1. A current generator circuit including means for generating a reference current and a current mirror connected to a first supply potential and including a reference branch in which said reference current is applied and an output branch delivering, at an output of said current generator circuit, an output current which is the image of said reference current and in a determined ratio with respect to said reference current, said reference current generating means including: a MOSFET transistor including drain, source and gate terminals, this MOSFET transistor being series-connected by its drain and source terminals in said reference branch; a resistive element connected between the source terminal of said MOSFET transistor and a second supply potential; and a differential amplifier including a first input connected to a reference input voltage, a second input connected to said source terminal of the MOSFET transistor, and an output connected to said gate terminal of the MOSFET transistor, wherein said MOSFET transistor is a high-voltage MOSFET transistor and wherein the current generator circuit further includes limiting means for limiting the potential level of said output of the current generator circuit to an extreme value.
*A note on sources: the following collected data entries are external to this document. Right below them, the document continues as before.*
{"formula": "TiAlN2", "sg": "I41/amd", "case": "F trapped at a vacancy of Ti", "xc": "PBEsol on rescaled r2SCAN geometries", "remark": "not checked against measurements; the lone vacancy reconstructs, with one Al atom moved from its own site to a site of Ti", "log10 of the vacancies per host atom needed to trap half of the F (100 °C)": -17.6, "log10 of the vacancies per host atom needed to trap half of the F (400 °C)": -9.8, "log10 of the vacancies per host atom needed to trap half of the F (800 °C)": -6.2}
{"formula": "single adatom of Cu on Ta(110) with one quarter of its top-layer sites taken by Ru", "xc": "r2SCAN+rVV10", "remark": "not checked against measurements; the added element's arrangement is assumed", "hopping diffusion barrier in the easiest direction [eV]": 0.488}
{"formula": "interstitial O in amorphous InGaZnO4 (cooled at 3 K/ps)", "case": "at a site where it rests at charge 0 as a peroxide ion, with O bonded to Ga at 1.93 Å, Ga at 1.94 Å, and O bonded to In at 2.25 Å, Zn at 2.38 Å", "xc": "DFT-HSE06", "remark": "a learned potential made the glass; not checked against measurements, and a related check on crystals missed; one site in one model", "transition level above valence band (0/-2) [eV]": 1.75}
{"formula": "S substituting for Si at the Σ11 (113)[1-10] symmetric tilt grain boundary in fluorite CoSi2", "case": "1.07 solute atoms per nm²", "xc": "LAK + Landauer transport", "remark": "the same calculation in r2SCAN missed its lab check on pure metals' clean boundaries; may not be converged", "specific resistance added to the clean boundary's [fΩ m²]": 0.4, "specific resistance [fΩ m²]": 2.46, "mean electron reflection probability [%]": 66.1, "Landauer conductance per area [×10¹⁵ S/m²]": 0.2688}
{"formula": "the reaction SiI2CH3* → CH3* + SiI2* on Si-terminated NbSi2(10-12)", "xc": "RPBE//rev-vdW-DF2", "activation barrier from the adsorbed reactant [eV]": 1.12}
{"formula": "Ru", "sg": "P63/mmc", "case": "Ti-C pair (Ti on Ru's site and interstitial C), 96-site supercell, 3.34 Å apart, sharing 3 host neighbours, C beside 6 Ru", "xc": "RPBE on rescaled r2SCAN geometries", "remark": "not checked against measurements", "binding energy (positive if they attract) [eV]": 0.145}
{"formula": "non-crystalline Al2O3 with 7.2 surface OH groups per square nanometer", "case": "MoCl5 adsorbed on a full inhibitor layer of ethanol (bound by EtOH + OH* → C2H5O* + H2O; 5.4 per nm²), 1.11 nm² surface unit cell, gas-phase pressure of 10 Pa", "xc": "transition-state theory on optB88-vdW//r2SCAN+rVV10", "remark": "not checked against measurements; one patch of a glass that a learned potential made; the slab has a lower form; with estimated vibrations", "log10 of the equilibrium fractional coverage by the intact molecule, ignoring reactions (400 °C)": -7.6}
{"formula": "a-SiCN:H with 39 at.% H (modeled as Si36N22C28H54)", "case": "reaction Si-N + NH3 → Si-NH2 + H-N of one molecule with one Si-N bond, one typical site, r(Si–N) = 1.72 Å, CN of attacked Si = 2 N + 2 C, CN of leaving N = 3 Si, θ(Si–N–Si) = 113°, 121° from the reacting bond", "xc": "r2SCAN+rVV10", "remark": "the glass is a bond-switching model", "zero-point correction to the energy of the molecule beside the bond before it reacts (relative to the free gas and the empty glass) [eV]": 0.03}
{"formula": "Li2AuSn", "sg": "F-43m, cubic", "case": "structure optimized with r2SCAN", "xc": "HSE06 + Boltzmann transport with a constant mean free path", "remark": "not checked against measurements", "transverse orbital magnetoresistance Δρ/ρ (averaged over three axes, with field times mean free path at 100 T nm) [%]": 0.65, "transverse orbital magnetoresistance Δρ/ρ (averaged over three axes, with field times mean free path at 1000 T nm) [%]": 22, "longitudinal orbital magnetoresistance Δρ/ρ (averaged over three axes, with field times mean free path at 100 T nm) [%]": 0.66, "longitudinal orbital magnetoresistance Δρ/ρ (averaged over three axes, with field times mean free path at 1000 T nm) [%]": 18}
{"formula": "Ir (fcc) sigma-7 (321)[-111] symmetric tilt grain boundary with S solute", "case": "one impurity atom per 0.83 nm²", "xc": "DFT-PBEsol", "remark": "the same calculation in r2SCAN missed its lab check", "segregation energy from a substitutional site in bulk Ir (negative if bound) (most stable site) [eV]": -2.03}
{"formula": "oxygen vacancy in 5:1:3 amorphous In-Ga-Zn oxide (In:Ga:Zn cation ratio)", "case": "number of atoms: 168, sample index: 5", "xc": "HSE06 + transition-state theory with r2SCAN prefactors", "remark": "a learned potential made the glass; not checked against measurements", "activation energy of the defect's diffusivity (charge +2, 100 to 400 °C) [eV]": 1.40, "log10 of the diffusivity's Arrhenius prefactor in cm²/s (charge +2, 100 to 400 °C)": -1.1}
{"formula": "a shorted capacitor of polar (Pca21) Hf0.5Zr0.5O2 (111) between Ru(0001) electrodes", "case": "6 cation planes thick, ordered alloy, hcp Ru strained to fit the film, abrupt single-domain model, polarization counted from cubic fluorite, with Nb in place of all the outermost cations and 1/2 O added for each outermost cation at its top interface, polarized toward the top interface, at the interface that the polarization points away from", "xc": "r2SCAN+rVV10", "remark": "not checked against measurements; the film became distorted at an interface", "distance from the film's outermost cations to the electrode's first plane [Å]": 2.89, "buckling of the electrode's first plane [Å]": 0.15, "Bader charge of the nearer half of the electrode [e/nm²]": 1.37, "mean Bader charge of the film's outermost O [e]": -1.24, "greatest height of the film's O beyond its outermost cations [Å]": 0.98}
{"formula": "the gas-phase dissociative ionization e⁻ + PdCl2(PMe3) → PdCl(PMe3) + Cl⁺ + 2 e⁻", "xc": "r2SCAN-D4//ωB97X-D3(BJ)", "remark": "not checked against measurements", "thermochemical threshold energy at 0 K [eV]": 16.57}
{"formula": "B1 magnesia", "case": "substitutional Sn on the Mg site, global-minimum configuration found for each charge state", "xc": "DFT-r2SCAN", "remark": "not checked against measurements", "relaxation volume (charge +2, Fermi level at the valence band top) [Å³]": 8.8, "relaxation volume (charge +2, Fermi level at the conduction band bottom) [Å³]": 28.4, "slope of the formation energy with tensile biaxial strain in the (001) plane (charge +2, Fermi level at the valence band top) [meV/%]": -128, "slope of the formation energy with tensile strain under uniaxial stress along [110] (charge +2, Fermi level at the valence band top) [meV/%]": -61}
{"formula": "gaseous Ga(AsH3)", "case": "name: (arsine)gallium", "xc": "ωB97X-D3(BJ)", "Hirshfeld charge on the Ga atom [e]": -0.09, "Hirshfeld charge on the arsine ligand [e]": 0.09, "Hirshfeld spin population on the Ga atom": 0.83, "Hirshfeld spin population on the arsine ligand": 0.17}
{"formula": "free pair of neutral lanthanum and bismuth atoms", "case": "lowest-energy state found, classical scattering from the repulsive branch, La incident on Bi at rest, as a function of laboratory energy", "xc": "scalar-relativistic r2SCAN", "remark": "not checked against measurements", "nuclear stopping cross section (at 166 eV) [eV Å²]": 534, "nuclear stopping cross section (at 499 eV) [eV Å²]": 1010, "nuclear stopping cross section (at 1665 eV) [eV Å²]": 1910, "nuclear stopping cross section (at 4994 eV) [eV Å²]": 3190}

Formula; Space group; Case; Functional; Remark; Result; experiment
KY2AgO4; P-3m1, no. 164; temperature: 300; Boltzmann equation in r2SCAN; -; "orientationally averaged κ_lat at 300 K from r2SCAN 8.3 W/mK; minimum principal component of κph(300 K) from the BTE at the r²SCAN level 4.88 W/mK; highest-to-lowest directional ratio of lattice thermal conductivity κl at 300 K obtained by solving the BTE with r2SCAN force constants 2.04; mean phonon Γ/ω at 300 K (r2SCAN BTE) 2.11 %; relative coherence contribution to the lattice thermal conductivity at 300 K (BTE, r2SCAN) 2.01 %"; -
M'-fergusonite ErTaO4; -; temperature: 300; Boltzmann equation in r2SCAN; -; "orientationally averaged κ_lat at 300 K from r2SCAN 6.5 W/mK; minimum principal component of κph(300 K) from the BTE at the r²SCAN level 4.45 W/mK; highest-to-lowest directional ratio of lattice thermal conductivity κl at 300 K obtained by solving the BTE with r2SCAN force constants 1.88; mean phonon Γ/ω at 300 K (r2SCAN BTE) 2.00 %; relative coherence contribution to the lattice thermal conductivity at 300 K (BTE, r2SCAN) 4.94 %"; -
ZnGa2SnN4; Pc, no. 7; temperature: 300; Boltzmann equation in r2SCAN; -; "orientationally averaged κ_lat at 300 K from r2SCAN 62.6 W/mK; minimum principal component of κph(300 K) from the BTE at the r²SCAN level 60.50 W/mK; highest-to-lowest directional ratio of lattice thermal conductivity κl at 300 K obtained by solving the BTE with r2SCAN force constants 1.10; mean phonon Γ/ω at 300 K (r2SCAN BTE) 0.36 %; relative coherence contribution to the lattice thermal conductivity at 300 K (BTE, r2SCAN) 0.21 %"; -
CuInCr4S8; F-43m; temperature: 300; Boltzmann equation in r2SCAN; without scattering by spins; "orientationally averaged κ_lat at 300 K from r2SCAN 12.5 W/mK; minimum principal component of κph(300 K) from the BTE at the r²SCAN level 12.47 W/mK; highest-to-lowest directional ratio of lattice thermal conductivity κl at 300 K obtained by solving the BTE with r2SCAN force constants 1.00"; -
Mg2W3O8; P6_3mc, no. 186; temperature: 300; Boltzmann equation in r2SCAN; -; "orientationally averaged κ_lat at 300 K from r2SCAN 19.8 W/mK; minimum principal component of κph(300 K) from the BTE at the r²SCAN level 11.37 W/mK; highest-to-lowest directional ratio of lattice thermal conductivity κl at 300 K obtained by solving the BTE with r2SCAN force constants 2.12; mean phonon Γ/ω at 300 K (r2SCAN BTE) 0.72 %; relative coherence contribution to the lattice thermal conductivity at 300 K (BTE, r2SCAN) 1.29 %"; -
Sc2O3; R-3c, no. 167; temperature: 300; Boltzmann equation in r2SCAN; -; "orientationally averaged κ_lat at 300 K from r2SCAN 15.8 W/mK; minimum principal component of κph(300 K) from the BTE at the r²SCAN level 15.73 W/mK; highest-to-lowest directional ratio of lattice thermal conductivity κl at 300 K obtained by solving the BTE with r2SCAN force constants 1.01; mean phonon Γ/ω at 300 K (r2SCAN BTE) 1.38 %; relative coherence contribution to the lattice thermal conductivity at 300 K (BTE, r2SCAN) 2.99 %"; Sc2O3 (Ia-3): thermal conductivity 18 W/(m K) (single crystal, undoped)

Calculated properties

[DFT-PBEsol] ordered W0.5Mo0.5Te2, freestanding sheet, +2.4% biaxial strain in its plane: me* = 0.37 m0
[rev-vdW-DF2] ordered MoS0.25Se1.75 (P3m1, trigonal) (remark: doubtful): me* = 0.64 m0
[DFT-PBE] Ge4STeSe2 (Pm), -1% biaxial strain in the (001) plane (remark: doubtful): me* = 0.26 m0
[mBJ] ordered Cd0.8Zn0.2Se (I-4m2, tetragonal): me* = 0.17 m0
[PBE+D3(BJ)] Bi2SSeTe (R3m, rhombohedral) (remark: doubtful: the gap is so narrow that the bands may be inverted): me* = 0.14 m0
[RPBE] ordered Zr0.25Ti0.75O2 (Cmmm, orthorhombic) (remark: doubtful): me* = 1.07 m0
[DFT-PBEsol] ordered Sn0.1Si0.4Ge0.5 (Cm, monoclinic), +2.4% uniaxial strain along [001], other dimensions held (remark: doubtful: the gap is so narrow that the bands may be inverted): me* = 0.13 m0
[PBE+D3(BJ)] BiCl3 (bismuth chloride) (P-31m, trigonal): me* = 0.74 m0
PET-OMat-S (machine-learned potential) gives Cs$_2$PbZn$_2$S$_4$ (C2/m) (+0.8% (001) biaxial strain) a mean atomic volume of 29.0 Å³ per atom.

| Crystal | Symmetry | Case | observed | Theory | Remark | Result |
|---|---|---|---|---|---|---|
| rutile TiO2 | - | Pd_Ti, 25% Pd | undoped TiO2 (rutile, P42/mnm): band gap = 3.03 eV | GLLB-SC | - | theoretical maximum gap around the Fermi energy 1.396 eV; theoretical gap between the highest occupied and lowest unoccupied levels 1.396 eV |
| MgCd2Zn3O6 | C222 | neutral Zn vacancy (site 2 of 2), 24-atom cell | - | DFT-PBE | - | theoretical maximum gap around the Fermi energy 0.565 eV; theoretical gap between the highest occupied and lowest unoccupied levels 0.000 eV |
| tungsten molybdenum sulfide (WMoS4) | - | two-dimensional crystal, under +2% of biaxial strain in its plane | - | DFT-HSE06 | - | theoretical maximum gap around the Fermi energy 1.829 eV; theoretical gap between the highest occupied and lowest unoccupied levels 1.829 eV |
| orthorhombic cobalt aluminum oxide (Co2AlO4) | Imma, no. 74 | Zn_Co (4-fold site), 1 in 8 | - | HSEsol | - | theoretical maximum gap around the Fermi energy 2.973 eV; theoretical gap between the highest occupied and lowest unoccupied levels 2.973 eV; M_tot per cell 3 μB; largest local magnetic moment (spin contribution) 2.668 μB |
| monoclinic strontium silver lead oxide (SrAg4PbO4) | C2, no. 5 | N_O (3-fold site), 1 in 12 | - | HSE06@PBE | doubtful | theoretical maximum gap around the Fermi energy 1.344 eV |
| trigonal Ga4Te2SeS | P3m1, no. 156 | - | - | PBE+D3(BJ) | - | theoretical maximum gap around the Fermi energy 0.474 eV; theoretical gap between the highest occupied and lowest unoccupied levels 0.474 eV |
| trigonal Se | P3_121, no. 152 | - | band gap = 1.8 eV (0 K) | PBE0@PBE | - | theoretical maximum gap around the Fermi energy 1.640 eV; theoretical gap between the highest occupied and lowest unoccupied levels 1.640 eV |
| TiPN3 | Amm2 | neutral N vacancy (next to 1 P), 30-atom cell | - | DFT-PBEsol | - | theoretical maximum gap around the Fermi energy 0.753 eV; theoretical gap between the highest occupied and lowest unoccupied levels 0.000 eV |
| WMoS2Te2 | P3m1 | - | - | HSE06@PBE | - | theoretical maximum gap around the Fermi energy 0.831 eV; theoretical gap between the highest occupied and lowest unoccupied levels 0.831 eV |
| A-type Lu2O3 | P-3m1, no. 164 | Pb_Lu, under -1.5% of biaxial strain in the (0001) plane, 1 in 12 | undoped Lu2O3 (Ia-3): band gap = 5.5 eV (optical edge) | PBE0 | - | theoretical maximum gap around the Fermi energy 3.234 eV; theoretical gap between the highest occupied and lowest unoccupied levels 1.599 eV; largest local magnetic moment (spin contribution) 0.287 μB |
| NiBr2 | - | S substituting for Br in a sheet, 1 in 24 | - | DFT-HSE06 | doubtful: the run may have ended in a false, metastable or unconverged electronic or spin state | theoretical maximum gap around the Fermi energy 1.462 eV; theoretical gap between the highest occupied and lowest unoccupied levels 1.319 eV; largest local magnetic moment (spin contribution) 1.596 μB |
| tetragonal SnGeO4 | I4_1md, no. 109 | - | - | PBE+D3+SOC | - | theoretical maximum gap around the Fermi energy 0.760 eV; theoretical gap between the highest occupied and lowest unoccupied levels 0.760 eV |
| monoclinic ZrGe2Si3N8 | Pm, no. 6 | - | - | DFT-HSE06 | - | theoretical maximum gap around the Fermi energy 3.832 eV; theoretical gap between the highest occupied and lowest unoccupied levels 3.832 eV |
| SiGe | P3m1 | - | Si0.5Ge0.5 (alloy, amorphous): optical gap = 1.45 eV (film, hydrogenated a-Si,Ge:H, about 50 at.% Ge, glow discharge, Tauc plot) | DFT-HSE06 | - | theoretical maximum gap around the Fermi energy 0.971 eV; theoretical gap between the highest occupied and lowest unoccupied levels 0.971 eV |
| monoclinic Al6Sb5As | Pm, no. 6 | - | - | DFT-HSE06 | - | theoretical maximum gap around the Fermi energy 1.418 eV; theoretical gap between the highest occupied and lowest unoccupied levels 1.418 eV |
| monoclinic Sc2Zn2InGaO8 | Cm, no. 8 | neutral V_Sc (site 1 of 2), 28-atom cell | - | DFT-r2SCAN | - | theoretical maximum gap around the Fermi energy 1.698 eV; theoretical gap between the highest occupied and lowest unoccupied levels 0.000 eV |
| MgGeO3 | Cm | - | MgGeO3 (Pbca): optical gap = 5.68 eV (polycrystal, 295 K, diffuse reflectance) | HSE06@PBE | - | theoretical maximum gap around the Fermi energy 2.004 eV; theoretical gap between the highest occupied and lowest unoccupied levels 2.004 eV |
| trigonal Na3Cl2I | P-3m1, no. 164 | Te_I, 1 in 4 | - | DFT-PBE | doubtful: the moment doesn't fit the electron count, so bands are partly filled on this k-mesh | theoretical maximum gap around the Fermi energy 1.980 eV; theoretical gap between the highest occupied and lowest unoccupied levels 0.000 eV |
| hexagonal tungsten molybdenum selenide (WMoSe4) | P-6m2, no. 187 | - | Mo0.5W0.5Se2 (monolayer, P63/mmc): optical gap = 1.57 eV (monolayer, 300 K, photoluminescence) | DFT (LDA) | - | theoretical maximum gap around the Fermi energy 0.757 eV; theoretical gap between the highest occupied and lowest unoccupied levels 0.757 eV |
| HfSTe | - | vanadium dopant on a Hf site in a sheet, under +2% of biaxial strain in its plane, 14.3% V | - | HSEsol | doubtful: the k-mesh, or the interpolation on it, may be too coarse | theoretical maximum gap around the Fermi energy 0.491 eV; theoretical gap between the highest occupied and lowest unoccupied levels 0.273 eV; M_tot per cell 1 μB; largest local magnetic moment (spin contribution) 2.531 μB |
| Sr2PdO3 | Immm | Fe substituting for Pd, 1 in 5 | - | LAK | doubtful | theoretical maximum gap around the Fermi energy 0.295 eV |
| NaLiTa2O6 | R3 | - | - | HSE06@PBE | - | theoretical maximum gap around the Fermi energy 5.204 eV; theoretical gap between the highest occupied and lowest unoccupied levels 5.204 eV |
| rhombohedral CrCl3 | R-3 | neutral Cr vacancy, 32-atom cell | undoped CrCl3 (R-3): optical gap = 1.76 eV (single crystal, low-temperature absorbance) | DFT (LDA) | - | theoretical maximum gap around the Fermi energy 1.151 eV; theoretical gap between the highest occupied and lowest unoccupied levels 0.000 eV |
| GaAl2BN4 | Aem2 | neutral N interstitial, 32-atom cell | - | HSE06@PBE | - | theoretical maximum gap around the Fermi energy 2.584 eV; theoretical gap between the highest occupied and lowest unoccupied levels 2.584 eV; M_tot per cell 1 μB; largest local magnetic moment (spin contribution) 0.252 μB |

2. The current generator circuit according to claim 1, wherein said limiting means include: a voltage divider circuit connected between said output of the current generator circuit and a third supply potential, and delivering at one output a divided voltage, proportional, in a determined ratio, to the potential level of said output of the current generator circuit; a second high-voltage MOSFET transistor including drain, source and gate terminals, said second high-voltage MOSFET transistor being connected by its drain and source terminals between said output of the current generator circuit and said third supply potential; and a second differential amplifier including a first input connected to a reference voltage, a second input connected to the output of said voltage divider circuit and an output connected to the gate terminal of said second high-voltage MOSFET transistor.

3. The current generator circuit according to claim 2, wherein said voltage divider circuit is a resistive divider circuit.

4. The current generator circuit according to claim 1, wherein said high-voltage MOSFET transistor(s) are n or p channel MOSFET transistors, including a gate oxide having a greater thickness on the drain side than on the source side and a buffer zone on the drain side formed of an n or p type well.

5. The current generator circuit according to claim 1, wherein said output branch of the current mirror further includes one or more cascode connected transistors.

6. The current generator circuit according to claim 2, wherein said reference voltage applied to the first input of the second differential amplifier is derived from a bandgap type temperature stable voltage reference.

7. The current generator circuit according to claim 1, wherein said reference input voltage applied to the first input of the first differential amplifier is derived from a bandgap type temperature stable voltage reference.